Task to carry out
Each line of the entries that contains the word "mean" adds one. Reply with the resulting number only.

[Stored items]
┌────────

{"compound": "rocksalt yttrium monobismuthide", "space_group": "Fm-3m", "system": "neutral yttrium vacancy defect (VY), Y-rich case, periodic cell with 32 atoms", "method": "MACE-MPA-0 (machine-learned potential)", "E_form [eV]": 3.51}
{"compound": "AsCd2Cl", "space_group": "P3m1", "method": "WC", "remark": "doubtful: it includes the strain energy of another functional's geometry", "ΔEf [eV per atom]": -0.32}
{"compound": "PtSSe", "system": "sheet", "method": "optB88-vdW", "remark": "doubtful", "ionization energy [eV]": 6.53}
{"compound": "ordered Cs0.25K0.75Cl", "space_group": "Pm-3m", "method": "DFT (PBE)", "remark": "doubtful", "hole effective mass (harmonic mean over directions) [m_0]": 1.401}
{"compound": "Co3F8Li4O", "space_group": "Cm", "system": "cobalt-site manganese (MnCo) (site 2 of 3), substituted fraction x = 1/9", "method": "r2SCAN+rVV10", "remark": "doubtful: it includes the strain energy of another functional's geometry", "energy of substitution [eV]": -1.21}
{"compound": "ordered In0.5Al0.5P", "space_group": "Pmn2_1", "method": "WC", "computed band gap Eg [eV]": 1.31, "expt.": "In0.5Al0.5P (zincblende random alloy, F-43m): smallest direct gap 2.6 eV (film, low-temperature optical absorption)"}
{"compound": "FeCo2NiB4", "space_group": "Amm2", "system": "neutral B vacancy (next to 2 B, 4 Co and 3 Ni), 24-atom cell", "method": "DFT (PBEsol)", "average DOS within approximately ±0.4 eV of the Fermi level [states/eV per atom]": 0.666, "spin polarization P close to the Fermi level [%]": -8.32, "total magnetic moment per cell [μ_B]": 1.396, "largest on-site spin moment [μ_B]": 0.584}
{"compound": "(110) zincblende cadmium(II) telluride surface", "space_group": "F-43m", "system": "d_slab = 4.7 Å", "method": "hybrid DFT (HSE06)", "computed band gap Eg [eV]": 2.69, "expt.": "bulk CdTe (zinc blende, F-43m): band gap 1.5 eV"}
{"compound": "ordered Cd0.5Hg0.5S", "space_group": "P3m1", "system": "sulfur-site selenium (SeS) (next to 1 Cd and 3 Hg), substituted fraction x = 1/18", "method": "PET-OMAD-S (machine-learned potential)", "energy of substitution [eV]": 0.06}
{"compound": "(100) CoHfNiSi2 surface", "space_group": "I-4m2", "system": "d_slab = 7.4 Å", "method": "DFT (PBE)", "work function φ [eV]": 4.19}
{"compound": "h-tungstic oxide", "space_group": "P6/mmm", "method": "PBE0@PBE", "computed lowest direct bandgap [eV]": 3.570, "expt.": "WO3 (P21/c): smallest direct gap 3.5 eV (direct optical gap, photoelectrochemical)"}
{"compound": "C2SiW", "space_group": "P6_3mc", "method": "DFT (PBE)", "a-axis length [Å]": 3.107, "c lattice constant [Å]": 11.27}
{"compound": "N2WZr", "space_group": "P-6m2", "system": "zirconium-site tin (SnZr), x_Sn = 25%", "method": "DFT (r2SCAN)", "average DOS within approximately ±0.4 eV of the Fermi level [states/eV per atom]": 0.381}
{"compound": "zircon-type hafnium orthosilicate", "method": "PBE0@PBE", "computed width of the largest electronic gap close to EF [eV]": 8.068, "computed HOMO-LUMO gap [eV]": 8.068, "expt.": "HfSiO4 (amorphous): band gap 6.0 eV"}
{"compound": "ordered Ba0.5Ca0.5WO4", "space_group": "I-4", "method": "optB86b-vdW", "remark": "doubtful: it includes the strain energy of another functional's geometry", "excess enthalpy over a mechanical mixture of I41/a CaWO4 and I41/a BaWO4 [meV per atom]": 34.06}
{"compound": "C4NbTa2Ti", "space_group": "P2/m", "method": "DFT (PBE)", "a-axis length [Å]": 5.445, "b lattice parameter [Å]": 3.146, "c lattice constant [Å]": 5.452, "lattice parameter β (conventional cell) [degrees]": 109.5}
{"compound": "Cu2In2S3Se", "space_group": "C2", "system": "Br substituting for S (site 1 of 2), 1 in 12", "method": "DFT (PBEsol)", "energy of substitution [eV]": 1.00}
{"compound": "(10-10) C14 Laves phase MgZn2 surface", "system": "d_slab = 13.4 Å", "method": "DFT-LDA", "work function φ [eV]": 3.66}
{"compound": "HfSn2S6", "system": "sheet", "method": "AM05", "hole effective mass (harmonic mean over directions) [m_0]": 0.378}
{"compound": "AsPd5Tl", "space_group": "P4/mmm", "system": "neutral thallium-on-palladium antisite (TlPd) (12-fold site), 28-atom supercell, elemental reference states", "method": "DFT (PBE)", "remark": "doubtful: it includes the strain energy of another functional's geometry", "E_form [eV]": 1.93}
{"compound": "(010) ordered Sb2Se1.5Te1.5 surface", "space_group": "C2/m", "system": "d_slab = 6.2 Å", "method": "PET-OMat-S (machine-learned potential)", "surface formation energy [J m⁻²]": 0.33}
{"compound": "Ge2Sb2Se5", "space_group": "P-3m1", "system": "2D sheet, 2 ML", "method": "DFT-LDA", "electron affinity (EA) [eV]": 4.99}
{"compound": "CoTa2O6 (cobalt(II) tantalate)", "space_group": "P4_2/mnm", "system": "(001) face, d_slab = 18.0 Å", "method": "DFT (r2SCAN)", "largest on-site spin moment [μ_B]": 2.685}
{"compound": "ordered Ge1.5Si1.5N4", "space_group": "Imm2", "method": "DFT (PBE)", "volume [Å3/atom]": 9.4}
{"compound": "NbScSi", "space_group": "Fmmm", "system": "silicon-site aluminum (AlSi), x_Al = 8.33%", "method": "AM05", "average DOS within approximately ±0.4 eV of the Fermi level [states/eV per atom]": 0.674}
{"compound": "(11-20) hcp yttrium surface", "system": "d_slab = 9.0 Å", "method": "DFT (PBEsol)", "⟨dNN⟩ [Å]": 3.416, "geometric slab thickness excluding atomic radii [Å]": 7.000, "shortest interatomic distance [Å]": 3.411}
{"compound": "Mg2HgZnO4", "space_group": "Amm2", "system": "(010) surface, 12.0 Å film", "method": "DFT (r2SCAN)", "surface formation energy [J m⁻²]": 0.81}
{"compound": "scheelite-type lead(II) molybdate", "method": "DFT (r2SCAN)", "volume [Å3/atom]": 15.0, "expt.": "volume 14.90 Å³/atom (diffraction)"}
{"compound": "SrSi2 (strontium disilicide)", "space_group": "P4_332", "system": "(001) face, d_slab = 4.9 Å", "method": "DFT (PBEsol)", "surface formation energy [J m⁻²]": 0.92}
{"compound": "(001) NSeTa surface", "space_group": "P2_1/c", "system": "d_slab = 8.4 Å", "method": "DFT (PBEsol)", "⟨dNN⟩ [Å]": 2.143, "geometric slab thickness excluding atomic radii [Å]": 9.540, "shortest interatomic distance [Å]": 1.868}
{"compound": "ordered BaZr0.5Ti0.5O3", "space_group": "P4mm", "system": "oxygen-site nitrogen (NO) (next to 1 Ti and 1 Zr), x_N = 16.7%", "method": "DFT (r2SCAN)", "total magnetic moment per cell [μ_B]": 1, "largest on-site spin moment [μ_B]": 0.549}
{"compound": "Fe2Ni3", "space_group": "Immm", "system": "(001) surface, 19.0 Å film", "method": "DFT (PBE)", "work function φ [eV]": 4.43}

└────────

Answer space
2